EUR/USD Trades Higher as Lower U.S. Yields Weigh on Dollar; Eyes on Upcoming U.S. Data
EUR/USD traded higher on Wednesday, buoyed by lower U.S. yields that pressured the dollar. This price action supports bullish technical signals, but confirmation will likely depend on upcoming U.S. pricing and employment reports. Daily charts show that gains off the June 26 low are consolidating, with EUR/USD trading above several daily moving averages and near the top of the daily cloud. Monthly and daily RSIs are rising but not yet overbought, indicating that upward momentum remains strong. With bullish technicals suggesting further upside potential, EUR/USD longs now await supportive U.S. data.
Key data releases include June CPI and PPI, as well as weekly jobless claims. If the pricing data indicates that disinflation is taking hold and the Fed's inflation target is approaching, and if the jobless claims suggest a weakening job market, EUR/USD's rally could resume. In this scenario, U.S. yields may fall further, putting additional pressure on the dollar. The dollar's yield advantage over the euro could erode as German-U.S. spreads tighten, potentially allowing EUR/USD to test the 1.0980/1.1000 resistance levels.
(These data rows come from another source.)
Crystal & Symmetry & Case & Theory & Remark & Result \\
\hline
Ca (111) on Sr-terminated SrHfO$_{3}$ (010) (orthorhombic perovskite structure) & - & - & ML-r²SCAN+rVV10 & this method failed a lab check & ideal work of separation 1.0 J/m2 \\
a-Ta$_{0.73}$Ti$_{0.19}$In$_{0.08}$O$_{2.33}$ & - & - & ML-r²SCAN+rVV10 & a learned potential made the glass & dens. 7.0 g cm⁻³ \\
Zr3VS4 & P4/mmm & - & ML-r²SCAN & - & E$_{f}$ -1.6 eV atom⁻¹ \\
NaCrGeS3 & P21/m & (10-2) surface & ML-r²SCAN+rVV10 & - & ionization energy 4.4 eV \\
tetragonal BaTiO$_{3}$ (110) on top of orthorhombic BaTiO$_{3}$ (010) & - & - & ML-r²SCAN+rVV10 with HSE06 band edges & - & VBM of the film relative to the substrate 0.1 eV \\
interface between V$_{3}$Mo and HfO$_{2}$ & - & - & ML-r²SCAN & a learned potential made the glass; this method failed a lab check & EWF 3.8 eV \\
amorphous silicon-boron-nitrogen-hydrogen (37 at.% Si, 13 at.% B, 34 at.% N and 16 at.% H, mass density 2.658 g cm⁻³) & - & - & ML-r²SCAN+rVV10 & a learned potential made the glass & Young's modulus 186 GPa \\
ordered BeSi$_{0.5}$Ge$_{0.5}$ & P1 & 300 K & ML-r²SCAN & - & isotope-pure lattice thermal conductivity (LTC) 28 W/m-K \\
TlRaBr$_{3}$ & Cmce & - & ML-r²SCAN & - & hole effective mass m$_{p}$* 1.5 mₑ \\
junction between GaAs$_{1-x}$P$_{x}$ (x = 0.8125) and GaSb, strained to In$_{0.46}$Al$_{0.54}$As (001) & - & - & ML-HSE06 + SOC & this method failed a lab check & VBM of the first layer relative to the second layer -0.9 eV \\
RhMgIrO$_{6}$ & P-31c & - & ML-r²SCAN & - & estimated VBM–CBM gap 0.0 eV \\
Ga2Al2As2O9 & Pbam & S on As's site, in the growth that favours it most & ML-r²SCAN with HSE06 band edges & further charges may be stable & defect formation energy E^f for a mid-gap Fermi level 1.8 eV \\
ZnNiMoO4 & R-3c & - & ML-r²SCAN+U & - & high-frequency dielectric constant 6.0 \\
Ba$_{3}$Sb$_{2}$P$_{4}$ & Cc & barium vacancy ($\mathrm{V_{Ba}}$) diffusion, ion charge: 2, path: the easiest & ML-r²SCAN+rVV10 on a learned potential's paths & - & diffusion barrier 1.0 eV \\
V2MoIr & Fm-3m & (111) surface & ML-r²SCAN+rVV10 & - & γ$_{surf}$ 3.5 J/m2 \\
Ca$_{7}$YGe$_{8}$Ir$_{8}$C$_{4}$ & C2/m & (100) slab & ML-r²SCAN & - & WF 3.5 eV \\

In New York, EUR/USD opened near 1.0820 after trading at 1.0811 overnight on EBS. The rally extended slightly on the back of softer U.S. yields and a weaker dollar, with EUR/USD trading up to 1.0829. A rally in EUR/JPY to a record high of 175.065 also helped buoy EUR/USD, alongside gains in gold and equity markets. The pair pulled back slightly, nearing 1.0825 late in the session but still up 0.10%. Technically, the outlook remains bullish, with rising RSIs and the pair trading above the 200-day moving average, indicating ongoing consolidation.